SIREN: Semantic, Initialization-Free Registration of Multi-Robot Gaussian Splatting Maps
Ola Shorinwa, Jiankai Sun, Mac Schwager, Anirudha Majumdar
TL;DR
SIREN addresses the challenge of registering multi-robot GSplat maps without camera poses or inter-map initializations by exploiting open-vocabulary semantics to locate informative regions and establish reliable Gaussian correspondences. It fuses a three-stage SCF pipeline—semantic feature extraction and matching, coarse Gaussian-to-Gaussian registration, and fine photometric registration with novel-view synthesis and semantics-based filtering—to produce high-fidelity fused maps. The method demonstrates dramatic improvements in rotation, translation, and scale accuracy across real-world datasets and heterogeneous hardware, while maintaining photometric realism; ablations and finetuning further enhance visual fidelity. This approach significantly broadens multi-robot mapping capabilities for large-scale and open-world robotics tasks by removing reliance on pose and image data during fusion, enabling robust, high-quality environment models from diverse platforms.
Abstract
We present SIREN for registration of multi-robot Gaussian Splatting (GSplat) maps, with zero access to camera poses, images, and inter-map transforms for initialization or fusion of local submaps. To realize these capabilities, SIREN harnesses the versatility and robustness of semantics in three critical ways to derive a rigorous registration pipeline for multi-robot GSplat maps.
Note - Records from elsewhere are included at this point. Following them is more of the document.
Calculated properties

Within r2SCAN+U, Rb2CrO3 (space group C2/c) is found to have an enthalpy of formation of -1.99 eV atom⁻¹. Within r²SCAN, Hf2Pt9Cu (space group #123) is found to have an enthalpy of formation of -0.82 eV atom⁻¹. Within r²SCAN, ThNi2Ge2 (space group #139) is found to have an unscreened Drude plasma energy of 4.81 eV, a lowest of the three principal unscreened plasma energies of 4.24 eV, a lowest plasmon frequency of 16.00 eV, a solar energy absorption of an opaque layer of 49 %, a daylight transmission at 10 nm thickness of 30 % and a hyperbolic spectral bandwidth Δ(ħω) of 0.00 eV. Within HSE, CsLiSnS2 (space group C2/m) is found to have a calculated smallest valence-to-conduction band separation at the same k-point of 2.30 eV, a calculated E_gap with SO coupling of 2.05 eV and a calculated lowest direct bandgap including spin-orbit interaction of 2.28 eV. NaFeGe2O6 (space group #15) was studied in r2SCAN+U, where its per-atom electron population of the occupied Fe(3d) states equals 5.6, its mean energy of the filled iron 3d states measured from the valence band edge equals -5.39 eV, its per-atom electron population of the occupied Ge(4s) states equals 0.5, its mean energy of the filled germanium 4s states measured from the valence band edge equals -7.39 eV, its per-atom electron population of the occupied Ge(4p) states equals 1.0 and its mean energy of the filled germanium 4p states measured from the valence band edge equals -4.21 eV. Within r²SCAN, SrPt3Ge2 (space group #194) is found to have an electric field gradient V_zz at Sr of -2.46 ×10²¹ V/m², a Sr-site field-gradient asymmetry parameter of 0.00, a modulus of the strontium nuclear quadrupole coupling e²Qq/h of 18.1 MHz, a highest ν_NQR(Sr) of 3.02 MHz, an electric field gradient V_zz at Ge of 7.84 ×10²¹ V/m² and a Ge-site field-gradient asymmetry parameter of 0.00. BaBiPtO6 (space group #149) was studied in r²SCAN, where its modulus of the Pt atomic spin moment with SO coupling equals 0.25 μB and its net μ_spin (SOC) equals 0.78 μB per formula unit. Within r2SCAN+U, RbTiP2O7 (space group #14) is found to have a shortest P–O bond length of 1.51 angstrom, a shortest Ti–O bond length of 1.96 angstrom and a shortest Rb–O bond length of 2.88 angstrom.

According to r2SCAN, Ag4 F5 Li1 [No. 79] has an in-plane (ab) electron effective mass of 0.54 m₀ and an electron m* (∥ c) of 1.2 m₀.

DFT results

Q: What does revTPSS give for rhombohedral SnGeSTe (No. 160)?
A: The atomic volume is 25.7 A^3/atom.

Q: What does r²SCAN+D3(BJ) give for trigonal Ga$_{5}$Al$_{3}$Se$_{8}$ (No. 156)?
A: The atomic volume is 24.6 A^3/atom.

Task: estimate the PBEsol result for tetragonal LiCuS (No. 129).
Answer: atomic volume 14.0 A^3/atom

Task: estimate the PBEsol result for rhombohedral AlIn$_{3}$O$_{6}$ (No. 146).
Answer: atomic volume 11.6 A^3/atom

Task: estimate the r2SCAN result for hexagonal cobalt monoselenide (No. 194).
Answer: atomic volume 14.4 A^3/atom
In experiments on it, the volume is 15.12 Å³/atom (diffraction).

Q: What does r2SCAN give for tetragonal PtGe$_{3}$Se$_{3}$Te (No. 123) (under uniaxial strain of -1% in the [110] direction)?
A: The atomic volume is 21.4 A^3/atom.

Task: estimate the PBE result for zinc telluride ((001) biaxial strain, ε = -0.5%).
Answer: atomic volume 29.3 A^3/atom
As measured, unstrained ZnTe (F-43m) has a volume of 28.22 Å³/atom (diffraction).

Q: What does r2SCAN give for tetragonal ditantalum pentoxide (No. 139)?
A: The atomic volume is 18.9 A^3/atom.
Experimentally, Ta2O5 (Pmmm) has a volume of 12.73 Å³/atom (diffraction).

Task: estimate the LDA result for monoclinic HgZn$_{5}$Se$_{6}$ (No. 6).
Answer: atomic volume 22.8 A^3/atom

Q: What does rigid-ion Morse (force field) give for orthorhombic perovskite barium metatitanate (under uniaxial strain of +3% in the [010] direction) (remark: doubtful)?
A: The atomic volume is 13.0 A^3/atom.
As measured, unstrained BaTiO3 (Amm2) has a volume of 12.87 Å³/atom (diffraction).

Task: estimate the PBEsol result for tetragonal HfGeSi$_{4}$N$_{8}$ (No. 82).
Answer: atomic volume 10.7 A^3/atom

Q: What does WC give for cubic dimagnesium stannide (at p = 2 GPa)?
A: The atomic volume is 24.8 A^3/atom.
Experiment gives Mg2Sn (Fm-3m) at ambient pressure a volume of 25.73 Å³/atom (diffraction).

Task: estimate the PBEsol result for 8H-carborundum (initial space group P63mc, form 1).
Answer: atomic volume 10.4 A^3/atom
Measurements on SiC (P63mc) find a volume of 10.34 Å³/atom (8-layer polytype, diffraction).

Q: What does PET-OMat-S (machine-learned potential) give for orthorhombic Fe$_{2}$RuNiB$_{2}$ (No. 42)?
A: The atomic volume is 9.7 A^3/atom.

Task: estimate the Stillinger-Weber (force field) result for trigonal CdZnSSe (No. 156) ((11$\bar{2}$0) biaxial strain, ε = +3%).
Answer: atomic volume 24.4 A^3/atom

Q: What does PBE give for orthorhombic Y$_{6}$MnCoSn (No. 71)?
A: The atomic volume is 25.7 A^3/atom.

First, SIREN utilizes semantics to identify feature-rich regions of the local maps where the registration problem is better posed, eliminating the need for any initialization which is generally required in prior work. Second, SIREN identifies candidate correspondences between Gaussians in the local maps using robust semantic features, constituting the foundation for robust geometric optimization, coarsely aligning 3D Gaussian primitives extracted from the local maps. Third, this key step enables subsequent photometric refinement of the transformation between the submaps, where SIREN leverages novel-view synthesis in GSplat maps along with a semantics-based image filter to compute a high-accuracy non-rigid transformation for the generation of a high-fidelity fused map. We demonstrate the superior performance of SIREN compared to competing baselines across a range of real-world datasets, and in particular, across the most widely-used robot hardware platforms, including a manipulator, drone, and quadruped. In our experiments, SIREN achieves about 90x smaller rotation errors, 300x smaller translation errors, and 44x smaller scale errors in the most challenging scenes, where competing methods struggle. We will release the code and provide a link to the project page after the review process.